The deal he offered was that of a “kinder, gentler” approach to minorities, an inclusive agenda regarding Dalits and rural India, and an assurance to his partymen that performance would be rewarded.
Scarcely had Gadkari made his speech that party spokesperson Rajiv Pratap Rudy had to do a little backtrack operation, saying the Mosque offer was conditional, meaning it would “happen at an appropriate time after due consultation with all parties.” Sources say a stern phone call came from the VHP, which asked the BJP top brass how such an undertaking could be given on behalf of the Sangh Parivar.
Gadkari’s hour-long speech made little mention of the Ram Mandir issue, but got the most applause when he “appealed” to Muslims that they voluntarily give up their claim to the Ram Mandir complex in return for an alternative site “where the BJP will help build a grand mosque.”
The message most delegates seem to come away with was that Gadkari and the RSS appeared to have come to the conclusion that the party had peaked electorally as far as its current electoral base was concerned and was looking to add to it. Gadkari said as much in his speech. “I aim to increase our vote share by at least 10% to our existing base,” he said. This 10%, according to Gadkari’s calculation, would come from Dalits, tribals, the rural population, youth and even minorities.

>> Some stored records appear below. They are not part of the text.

We ran r²SCAN+rVV10 on the random-alloy phase of Ge₀.₇₅Fe₀.₂₅Se₂ (I4̄2d) and found that its site-averaged size of the atomic-sphere spin moment on iron is 3.15 Bohr magnetons. We ran r2SCAN on the (011) surface of La2HfSe5 (Pnma) (ending in La over Se) and found that its outward relaxation of surface La atoms relative to the slab center is -0.30 angstrom. When a vacancy on the O sublattice in Zn₃BeO₄ (Pmn2₁) (Wyckoff position 4b at (0.22, 0.68, 0.6), most favourable chemical potential limit for the defect) is calculated with r²SCAN with HSE06 band edges (remark: further charges may be stable), the defect formation energy E^f for a mid-gap Fermi level is 0.75 eV. We ran r²SCAN+rVV10 on a (0001)-oriented Ba₈Pt₃P surface (R3̄m) (terminated by 4 Ba over Pt₃P) and found that its cleavage energy Ecl is 35.7 meV/Å² and its azimuthally averaged tensile surface stress is 0.0 N/m. We ran r²SCAN+rVV10 on a (101̄0)-oriented trigonal Cs₃Bi₂Br₉ surface (terminated by 2 Br over CsBiBr, 2 Br and CsBiBr, from the bulk band edges) and found that its ionisation energy is 6.3 eV. When YScO₃ (P6₃/mmc) is calculated with r2SCAN, the E_form is -3.8 eV/atom. When Sb replacing Te in BaV₂TeO₈ (P2₁/c) (under the most favorable growth conditions for the defect) is calculated with r²SCAN with HSE06 band edges (remark: further charges may be stable), the formation energy (charge +1, Fermi level at VBM) is -1.27 eV. We ran HSE06 on interstitial F in m-ZrO₂ (remark: F_i(+1) can rearrange into a lower defect; F_i can rearrange into a lower defect) and found that its net spin magnetic moment ms at defect charge +1 is 2 Bohr magnetons. When a vacancy on the Y sublattice in Y₃ONS₂ (C2/m) (lattice site 4i, frac. coords [0.2, 0, 0.67]) is calculated with r²SCAN with HSE06 band edges, the number of unpaired electrons per defect of charge -3 is 0.00. When a (103)-oriented La₂Sc₂Sn₂O surface (I4/mmm) (terminated by a half-occupied layer of ScO over Sn) is calculated with r2SCAN, the azimuthally averaged tensile surface stress is 0.6 N/m. When Be vacancy in Cd3BeTe4 (P-43m) (in the growth that favours it most) is calculated with r²SCAN+rVV10 with HSE06 band edges (remark: further charges may be stable), the formation energy (charge +4, Fermi level at VBM) is 2.49 eV, the formation energy (charge +3, Fermi level at VBM) is 1.86 eV, the formation energy (charge +2, Fermi level at VBM) is 1.65 eV, the formation energy (charge +1, Fermi level at VBM) is 2.06 eV, the formation energy (charge 0, Fermi level at VBM) is 1.87 eV and the formation energy (charge -1, Fermi level at VBM) is 1.92 eV. We ran r²SCAN with HSE06 band edges on TiO2-II (Pbcn) (remark: only lower bounds) and found that its p-type pinning energy E_pin(p) − E_VBM is 1.59 eV and its n-type doping limit below the CBM is -0.16 eV. We ran r2SCAN on 1T-LiVS₂ and found that its E_form is -1.4 eV/atom. We ran r²SCAN with HSE06 band edges on Al replacing Zr in K₂ZrGe₂O₇ (C2/c) and found that its zero-phonon line energy E_ZPL for capture of an electron by the defect with charge 0 is 3.84 eV, its relaxation energy for electron capture in charge state 0 is 1.44 eV, its average phonon energy for electron capture in charge state 0 is 57 meV, its lower-bound estimate of the Huang–Rhys parameter S for electron trapping in charge state 0 is 25.4, its classical energy barrier to non-radiative electron capture by the defect in charge state 0 is 1.00 eV and its vertical emission energy for radiative electron capture by the 0 state is 2.40 eV. We ran r2SCAN on the (100) surface plane of VO₂(B) (terminated by O over V and 2 O) and found that its workfunction is 5.2 eV. In experiments on VO2 (P21/c), the work function is 4.81 eV. We ran r2SCAN on a neutral vacancy on the P sublattice in ScFe₄P₂ (P4₂/mnm) (P-rich chemical potentials) and found that its defect formation energy is 3.3 eV. When the (100) surface of V2CuAl (P21/m) (ending in VCu over VAl and, on the other side, ending in VAl over VCu) is calculated with r2SCAN, the average surface energy of the two slab faces is 2.20 J/m² and the mean tensile surface stress τ (in-plane average) is 1.7 N/m. When rhombohedral Cr2Se3 (R-3) is calculated with r2SCAN, the E_form is -0.8 eV/atom. Experimentally, Cr2Se3 (γ) has a formation enthalpy of -246.7 kJ/mol (298 K). When the (110) surface of CuGaTeSe (I212121) (ending in CuGaSe2 over CuGaTe2, from the bulk band edges) is calculated with r²SCAN+rVV10, the electron affinity (EA) is 4.4 eV. When C₈H₈Cu₃I₃N₆S (P1̄) is calculated with r²SCAN+rVV10, the monolayer electron affinity χ is 1.94 eV, the layer thickness between outermost atomic planes is 13.62 angstrom, the centre-to-centre layer separation in the crystal is 10.79 angstrom and the minimum interlayer atom–atom distance is 2.35 angstrom. We ran r2SCAN on a dilute Si solute in PrRhIn5 (P4/mmm) (remark: it replaces In) and found that its heat of solution ΔH_sol at the solubility limit is 0.71 eV and its volume change ΔV is -7.2 Å³ per solute atom. We ran r²SCAN+rVV10 with HSE06 band edges on F replacing I in ReI₃ (P2₁/m) (2e site (0.46, 0.25, 0.56), in equilibrium with the decomposition products of the host) and found that its formation energy (charge 0, Fermi level at VBM) is 0.32 eV. We ran DD-RSH-CAM on interstitial Si in Mg2SiO4 (Cmc21) (remark: further charges may be stable) and found that its trap level Et − Ev (+2/+4) is 4.03 eV, its trap depth Ec − Et (+2/+4) is 4.67 eV, its trap level Et − Ev (0/+2) is 6.17 eV and its trap depth Ec − Et (0/+2) is 2.54 eV. When a (010)-oriented double perovskite NaLa₂OsO₆ surface (terminated by O over O, from the bulk band edges) is calculated with r2SCAN, the electron affinity (EA) is 3.3 eV.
Simulation summary

Formula, Symmetry, Case, Method, Remark, Result, experimental value
CoAgNi2Ge4, Pm, -, DFT-PBE, -, volume 15.0 Å³ per atom, -
Cu2Ru4Ta3Ti3, P-3m1, "biaxial ε∥ = +2.4%, (0001) plane", DFT (LDA), "doubtful: the average over energy may be far from the value at the Fermi level itself, and can even change the other way", density of states within about 0.4 eV of the Fermi level 0.666 states/eV per atom, -
rock-salt SbSn, Fm-3m, -, DFT-PBEsol, -, volume 28.2 Å³ per atom, volume 28.79 Å³/atom (diffraction)
PtS2, P-3m1, -, PBE+D3(BJ), -, volume 17.2 Å³ per atom, volume 18.26 Å³/atom (diffraction)
MoCo2Al, Fm-3m, "+3% uniaxial strain along [001], other dimensions held", DFT-PBE, -, magnetic moment 0.69 μB per atom, -
Sc2AlIn3N6, P1, at 5 GPa, SevenNet-0 (machine-learned potential), -, volume 14.1 Å³ per atom, -
CSeSi2Te5, P3m1, -, rev-vdW-DF2, -, density 5.900 g/cm³; mean distance to the nearest neighbour 2.727 Å; lattice constant a 3.943 Å; lattice constant c 16.41 Å, -
BN2Sc, P3m1, -, DFT-PBEsol, -, volume 9.9 Å³ per atom, -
AuGa5Te8 (P-42m)
functional: HSE06
energy of formation: -0.4 eV per atom

Cs2VF2Br4 (I4/mmm)
functional: HSE06
energy of formation: -2.1 eV per atom

NiI3 (R-3), 2D sheet, 1 monolayer
functional: r2SCAN+rVV10
energy of formation: -0.4 eV per atom

InAl5Sb2As4 (Pm)
functional: r²SCAN
energy of formation: -0.4 eV per atom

Compound; Symmetry; Case; Theory; Remark; Result
bare NiAl(110); -; Ni atom (bonded to 4 C, and to 2 Ni and 2 Al of the surface) of intact adsorbed Ni(CO)4, coverage 1.08 per nm²; r2SCAN+rVV10; "partly dissociated, with a bond stretched by over 18%; at best metastable, as a reacted form is lower"; "shortest bond length Ni-C 1.80 Å; longest bond length Ni-C 2.14 Å; bond length Ni-Ni (to the surface) 2.51 Å; shortest bond length Ni-Al (to the surface) 2.67 Å; longest bond length Ni-Al (to the surface) 2.68 Å; height above the adsorbate-free surface's top heavy atom 1.9 Å"
t-ZrO2; -; molybdenum substitutional on zirconium (MoZr), Δμ_i = 0 for all elements, relative to the elemental phases; rev-vdW-DF2 with HSE06 band edges; not checked against measurements; "formation energy with Fermi level in mid gap 5.22 eV; most stable charge with Fermi level in mid gap 2 e"
Ag_Si at the (112)[1-10] STGB in C11b MoSi2; -; 1.22 solute atoms/nm²; PBEsol; not checked against measurements; segregation energy from the same sort of site in bulk MoSi2 (negative if bound) (most stable site) -0.89 eV
the gas-phase dissociative electron attachment e⁻ + Ni(OAc) → Ni + OAc⁻; -; -; PBE0-D3(BJ)//ωB97X-D3(BJ); not checked against measurements; thermochemical threshold energy at 0 K 0.72 eV
amorphous In-Ga-Zn oxide (In:Ga:Zn = 2:1:1); -; "Zn atom (bonded to 3 O; to 4 O without the defect; 2.26 Å from the defect) at an O vacancy (charge 0; the missing O was bonded to 2 In and 2 Zn; nearest metals In at 1.3 Å, In at 1.8 Å, Zn at 2.3 Å, Zn at 2.7 Å and Ga at 3.5 Å)"; LAK on r2SCAN geometries; "such values missed their lab check; a learned potential made the glass; includes a lasting rearrangement of the glass"; quadrupole coupling C_Q of ⁶⁷Zn 47.9 MHz
gaseous MoCl5⁻; -; triplet, anion of: molybdenum pentachloride; ωB97X-D3(BJ); -; "Hirshfeld charge on the Mo atom 0.51 e; least positive Hirshfeld charge on one Cl atom -0.39 e; most positive Hirshfeld charge on one Cl atom -0.24 e; Hirshfeld spin population on the Mo atom 1.63; lowest Hirshfeld spin population on one Cl atom 0.05; highest Hirshfeld spin population on one Cl atom 0.11"
amorphous In-Ga-Zn oxide (In:Ga:Zn = 1:1:2); -; "11 non-hydroxyl O atoms (those within 4 Å of the defect) at interstitial H (charge +1; as a hydroxyl; nearest metals Zn at 2.5 Å, Zn at 2.6 Å, In at 2.8 Å, Zn at 2.8 Å and Zn at 2.9 Å)"; r2SCAN; "not checked against measurements; a learned potential made the glass; without the cell's charged background, about 0.2 eV higher per unit of positive charge"; mean initial-state O 1s binding-energy shift (relative to the same atoms without the defect) 0.10 eV
MgF2 (110) surface; -; reaction Mg(NMe2)* + F* + HNMe2(g) → Mg(NMe2)2* + HF(g) at a top Mg atom (originally bonded to 5 F), A = 1.58 nm² per surface cell; rev-vdW-DF2//r2SCAN+rVV10; "not checked against measurements; a state may be metastable"; reaction energy of the ligand's uptake 2.66 eV
CH2CCH2 adsorbed on Ir(211); -; -; rev-vdW-DF2; -; "zero-point energy change on adsorption 0.09 eV; net Bader charge on the adsorbate -0.25 e; work function change on adsorption (one adsorbate per 1.09 nm²) -0.40 eV; highest harmonic wavenumber of the adsorbate 3079 cm-1"
cubic Ag; Fm-3m; suspended (111)-oriented film, 4.03 nm in thickness,, 17 monolayers, 300 K, transport along [1-21]; RPBE on rescaled r2SCAN geometries; not checked against measurements; "ballistic conductance per width 42.7 G₀/nm; ballistic conductance per cross-sectional area 0.801 ×10¹⁵ S/m²; ratio to the bulk's ballistic conductance per area 0.966; ratio to the bulk's conductivity (at the same constant relaxation time) 0.950"
Si3N4/GaN structure with polar interfaces; -; "Si atom (bonded to 3 N at 1.75 to 1.77 Å and 1 Si at 2.42 Å; 1.8 Å from the defect's centre; 2.2 Å into the amorphous Si3N4 from the interface at the Ga face (0001) of GaN) at an N vacancy (charge -1; 1.5 Å into the amorphous Si3N4 from the interface at the Ga face (0001) of GaN) in a stack"; HSE06 ΔSCF; "atoms' shifts narrowly missed their lab check; one small model of the interface; a bond of the stack has broken; the frozen core made Si's shifts 12% too large in test molecules"; core-level Si 2p binding-energy shift (relative to the mean line inside the amorphous Si3N4 without the defect) -1.22 eV
low-density non-crystalline InGaZnO4 (mass density 5.53 g/cm³); -; Zn atom (bonded to 4 O at 1.92 to 2.04 Å), quenched sample no. 7, free of defects; r2SCAN with semicore states; "such values missed their lab check; a learned potential made the glass"; quadrupole coupling C_Q of ⁶⁷Zn -9.3 MHz
bare Cu(111); -; N atom (bonded to C) of intact adsorbed CN, coverage 1.14 per nm²; r2SCAN ΔSCF on r2SCAN+rVV10 geometries; not checked against measurements; "core-level N 1s binding-energy shift (relative to N bonded to 3 H in gaseous NH3, after adding the adsorbate-free surface's work function) -4.21 eV; initial-state part of the N 1s shift (relative to N bonded to 3 H in gaseous NH3, after adding the adsorbate-free surface's work function) 0.82 eV; final-state (screening) part of the N 1s shift (relative to N bonded to 3 H in gaseous NH3, after adding the adsorbate-free surface's work function) -5.03 eV"
O vacancy in the near-interface region of SiO2 on polar-face GaN; -; 3.6 Å into amorphous SiO2 from interface 1 (Ga face, (0001), of GaN), site bonded to 2 Si, E_F at the GaN VBM, relative to O2 molecules; HSE06; "one site in one model; a nearby site is lower; a lower state of another sort isn't counted; not converged with the cell's size; not checked against measurements"; formation energy (charge +2) 1.26 eV
a-SiO2 slab with 4.1 surface OH per nm²; -; "reaction Mo(cht)(CO)3 → Mo(cht)(CO)2* + CO (Mo(cht)(CO)3 = tricarbonyl(cycloheptatriene)molybdenum) at a full inhibitor layer of (dimethylamino)trimethylsilane (bound by SiMe3(NMe2) + H* → SiC3H9* + C2H7N; 2.8 per nm²), less one molecule per cell,, slab cell with a surface area of 1.45 nm²"; ωB97M-V//r2SCAN+rVV10; "not checked against measurements; from a constrained structure, not a true saddle; one patch of a glass that a learned potential made; the slab has a lower form"; "transition-state energy (relative to the separated reactants) 1.03 eV; activation barrier (from the adsorbed state) 1.85 eV; shift of the transition-state energy by the inhibitor (inhibited less uninhibited surface, each at its best site) 0.68 eV"
free-standing (001) slab of polar orthorhombic (Pca21) HfO2 with 6 cation layers; -; c as the polar axis, O exchanged for F on the negative surface and F⁻ adsorbed on the positive surface, 3 of each per 1×2 cell of area 52 Å²; r2SCAN+rVV10; "not checked against measurements; it may have no barrier to the lower form; only metastable"; "mean cation Bader charge in cation layer 1 (counted from the polarization's positive face) 2.65 e; mean cation Bader charge in cation layer 2 (counted from the polarization's positive face) 2.66 e; mean cation Bader charge in cation layer 3 (counted from the polarization's positive face) 2.66 e; mean cation Bader charge in cation layer 4 (counted from the polarization's positive face) 2.66 e; mean cation Bader charge in cation layer 5 (counted from the polarization's positive face) 2.65 e; mean cation Bader charge in cation layer 6 (counted from the polarization's positive face) 2.64 e"
otherwise clean Si(001)-2×1, with one As atom as the first atom's partner in its dimer; -; reaction Cl* + H* → HCl(g) (recombinative desorption) at neighbouring atoms of two dimers in one row (Si-Cl and Si-H), 2.36 nm² cell; transition-state theory on rev-vdW-DF2//r2SCAN+rVV10; "r2SCAN+rVV10 missed its lab check on barriers; the saddle may be that of another motion"; "log10 of the rate constant of crossing the barrier in s⁻¹ (400 °C) -5.9; log10 of the rate constant of crossing the barrier in s⁻¹ (600 °C) -1.1; log10 of the rate constant of crossing the barrier in s⁻¹ (800 °C) 1.9; log10 of the rate constant of crossing the barrier in s⁻¹ (1000 °C) 3.9"
TiSi2(111) surface reaction SiH2Cl2* → SiH2Cl* + Cl* (C54 structure, Si-terminated slab, 17.6 at./nm² of preadsorbed Ti); -; lateral cell area: 1.36 nm²; rev-vdW-DF2; "this method missed its lab check on clean surfaces' barriers; the program warned about an electronic state; no saddle, as the path falls straight to the products; a reactant or product has no intact minimum; further bonds break past the saddle"; energy of the proposed path's top relative to the gas-phase reactant -0.57 eV
amorphous 5:1:6 indium-gallium-zinc oxide; -; "O atom (bonded to 4 In; 3.48 Å from the defect) at an O vacancy holding one H (charge -1; as H on metal; the missing O was bonded to 1 In, 1 Ga and 1 Zn; nearest metals Ga at 1.8 Å, Zn at 2.1 Å, In at 2.7 Å, In at 3.0 Å and Zn at 3.0 Å)"; r2SCAN; "not checked against measurements; a learned potential made the glass; it may ionize in a larger cell; metals trap two of the electrons, and in HSE06 such forms are almost never as stable as charge +1; includes a lasting rearrangement of the glass; without the cell's charged background, about 0.2 eV higher per unit of positive charge; with the core hole its sign may differ"; "initial-state O 1s binding-energy shift (relative to its element's mean in the defect-free film) -0.20 eV; initial-state O 1s binding-energy shift (relative to the same atom without the defect) -0.03 eV"
Ti-alloyed polar Pca2₁ ZrO2 with Ti on 6.25% of cation sites; -; (001) thin film under 0% biaxial strain, one quasirandom Zr30Ti2O64 supercell; LDA; not checked against measurements; "lattice constant a 5.201 Å; lattice constant b 4.995 Å; lattice constant c 5.014 Å"
two-dimensional GeSe monolayer with the SnS-type lattice; -; at +2% strain along the armchair axis with the other axis held, in a form with the polar displacement turned along the zigzag axis, on the polar form's lattice; LDA; not checked against measurements; energy relative to the polar form 44.40 meV per 4-atom cell
amorphous indium-zinc oxide (1:1 In:Zn); -; "Zn atom (bonded to 4 O; 3.98 Å from the defect) at an O vacancy (charge +2; the missing O was bonded to 1 In and 3 Zn; nearest metals Zn at 2.0 Å, Zn at 2.2 Å, Zn at 2.5 Å, In at 2.6 Å and Zn at 3.4 Å)"; r2SCAN; "not checked against measurements; a learned potential made the glass; without the cell's charged background, about 0.2 eV higher per unit of positive charge; with the core hole its sign may differ"; "initial-state Zn 1s binding-energy shift (relative to its element's mean in the defect-free film) 0.32 eV; initial-state Zn 1s binding-energy shift (relative to the same atom without the defect) 0.41 eV"
amorphous 5:1:3 indium-gallium-zinc oxide; -; "Zn atom (bonded to 4 O; 2.96 Å from the defect) at interstitial H (charge +1; as a hydroxyl; nearest metals Zn at 2.4 Å, In at 2.7 Å, Ga at 2.8 Å, In at 2.8 Å and Zn at 3.0 Å)"; LAK on r2SCAN geometries; "such values missed their lab check; a learned potential made the glass"; quadrupole coupling C_Q of ⁶⁷Zn 17.7 MHz
bare Ru(0001) versus methylated amorphous SiO2 (a model of SiOCH), with 2.8 Si-CH3 and 1.4 OH per nm²; -; "initial uptake of (benzene)(1,3-cyclohexadiene)ruthenium after the inhibitor acetylacetone (enol) (100 Pa; a full layer wherever it stays), precursor at 10 Pa"; transition-state theory on optB88-vdW//r2SCAN+rVV10 (no better than guessing on published processes); "r2SCAN+rVV10 missed its lab check on sticking probabilities; first steps on ideal surfaces, not a film's selectivity; one patch of a glass that a learned potential made; the limits are for a further step that takes 1 s or no time; the slab may have a lower form; this approach missed its lab check on selectivity; uptake on Ru(0001) may be too high; uptake on SiOCH may be too low"; "lower limit of log10 of the uptake rate on Ru(0001) over that on SiOCH (150 °C) 2.3; lower limit of log10 of the uptake rate on Ru(0001) over that on SiOCH (250 °C) 2.1; lower limit of log10 of the uptake rate on Ru(0001) over that on SiOCH (350 °C) 2.0; upper limit of log10 of the uptake rate on Ru(0001) over that on SiOCH (150 °C) 5.1; upper limit of log10 of the uptake rate on Ru(0001) over that on SiOCH (250 °C) 6.9; upper limit of log10 of the uptake rate on Ru(0001) over that on SiOCH (350 °C) 8.1"
gaseous NO2; -; name: nitrogen dioxide; ωB97M-V//ωB97X-D3(BJ); not checked against measurements; "vertical ionization energy 11.48 eV; adiabatic ionization energy 9.65 eV; vertical electron affinity 1.39 eV; anion vertical detachment energy 2.92 eV"
O substituting for N in a TiN(001)/monoclinic ZrO2(010)/TiN(001) stack; -; 4.2 angstrom beneath interface no. 1 within the electrode, bonding partners 6 Ti, 9.2×10¹³ per square centimetre; LAK; "one site in one model; only its sign was checked against measurements"; shift of the electron barrier (positive if the effective work function rises) 0.02 eV
an isolated pair of neutral Tc and Cs atoms; -; lowest electronic state found, relative to the separate atoms; scalar-relativistic r2SCAN; not checked against measurements; "interaction energy (0.35 Å apart) 8862.8 eV; interaction energy (0.4 Å apart) 6115.4 eV; interaction energy (0.45 Å apart) 4413.7 eV; interaction energy (0.5 Å apart) 3279.7 eV; interaction energy (0.6 Å apart) 1872.4 eV; interaction energy (0.7 Å apart) 1084.5 eV"
C; Fd-3m; Si on C's site next to interstitial C, charge -2, Cs symmetry, local vibrational mode: the highest of 2, mainly a stretch of C-C; r2SCAN; -; "harmonic wavenumber 1867 cm-1; harmonic wavenumber (¹³C in place of ¹²C at the defect's C) 1826 cm-1; harmonic wavenumber (¹³C in place of ¹²C at a C 1.32 Å from the defect's C) 1841 cm-1"
tetragonal Ta4N3; I4/mmm; vacancy-mediated migration of aluminum, ordered alloy, substitutional on Ta sites and paired with V_Ta, chemical-potential limits at the pure elements or where vacancies form spontaneously, no competing phases considered; r2SCAN; "this method missed its lab check; diffusion in real samples may be far faster"; "activation energy of diffusion with equilibrium vacancies (Ta-rich) 4.17 eV; activation energy of diffusion with equilibrium vacancies (N-rich) 3.88 eV"
thermal ALD TiAl film deposited on the Al-terminated (110) face of gamma-TiAl by pulsing Ti(CH3CH(CH3)O)4 first, AlI3 second and H2 third; -; doses: 10 Pa for 2 s then 100 Pa for 10 s then 100 Pa for 10 s, with 5 s purges; a mean-field microkinetic model on r2SCAN+rVV10//rev-vdW-DF2 (worse than guessing on published processes); "this model missed its lab check; the model has no sink for the precursor's carbon, so any that stays limits growth; saturation is unsure, as dense layers rebuild the surface; the slab's lower magnetic state isn't used; no growth of TiAl, with solid TiC favoured; that may be false, as this functional puts deposition too far uphill"; "net Al growth per cycle (100 °C) 0.00 atoms/nm²; net Ti growth per cycle (100 °C) 0.00 atoms/nm²; net Al growth per cycle (300 °C) -0.048 atoms/nm²; net Ti growth per cycle (300 °C) -0.049 atoms/nm²"
rutile SnO2; P42/mnm; tantalum-vacancy pair (TaSn–VSn), charge -3, atom: O with 1 Ta at 1.83 Å and 1 Sn at 1.99 Å, 1.8 Å from the defect; HSE06 ΔSCF on r2SCAN geometries; such values missed their lab check; core-level O 1s binding-energy shift (relative to the perfect crystal) -1.57 eV
gas-phase reaction GeMe3(NC4H8) → GeMe3 + NC4H8; -; NC4H8: pyrrolidino; a collision-limit estimate on CCSD(T)//PBE0-D3(BJ); not checked against measurements; "log10 of an upper bound on the high-pressure rate constant in s⁻¹ (200 °C) -16.0; log10 of an upper bound on the high-pressure rate constant in s⁻¹ (300 °C) -9.7; log10 of an upper bound on the high-pressure rate constant in s⁻¹ (400 °C) -5.3"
DFT results

DFT (PBEsol) run on Ba3SrS4 (Pm-3m) finished: volume = 30.7 Å³/atom
DFT (PBE) run on FeSi-type CoSi finished: volume = 10.8 Å³/atom
DFT-LDA run on ZnHg2Te3 (I-4m2) finished: volume = 31.3 Å³/atom
SCC-DFTB (tight binding) run on fcc Ag finished: volume = 19.3 Å³/atom; vs lab value: volume = 16.87 Å³/atom (diffraction)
* α-iron disilicide, titanium substituting for silicon (TiSi), 1 of 16 replaced: rev-vdW-DF2 density of states within about 0.4 eV of the Fermi energy 0.443 states/eV per atom
* Pb8S3Se3Te2 [Pm]: HISS+SOC calculated maximum gap around the Fermi energy 0.833 eV, calculated highest occupied to lowest unoccupied eigenvalue gap 0.833 eV
* CoFePt2 [I4/mmm]: EAM (force field) K_0 224 GPa
* O5TaV [Pnma], iridium substituting for vanadium (Ir_{V}), 1 of 4 replaced: TPSSh calculated maximum gap around the Fermi energy 1.787 eV, calculated highest occupied to lowest unoccupied eigenvalue gap 1.787 eV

“When I landed in Indore, I decided to first go to Mhow, the birthplace of Babasaheb Ambedkar, for his blessings. There I ate at a Dalit councillor’s house, but I made sure that this was not enacted in front of TV cameras, as for me the fight against untouchability is not a political strategy but a firm conviction,” he said, clearly alluding to AICC general secretary Rahul Gandhi.
While his plans for the party’s political issues were articulated at length, he did not forget to address the party’s internal issues.
“I promise I will set up a system of internal evaluation and accountability, and institute an award for the best-performing MLA, MLC, MP and ministers,” he said. He would also set up a team to look into getting together a vision 2025 for the party and its plans.
Significantly, Gadkari’s centrist approach stands in contrast to his predecessor Rajnath Singh’s, who had warned the party of deviating too much from the hindutva ideology.“In the 1980s there was a great rivalry between Pepsi and Coke and while Pepsi retained its USP and worked on its strengths, Coke tried to experiment with it basic flavour, leading to Pepsi’s ascendance. This can well happen anywhere,” Singh had said during his last speech as party president.
Between the hardline and centrist agendas, it seems as though Gadkari is throwing his weight behind the latter.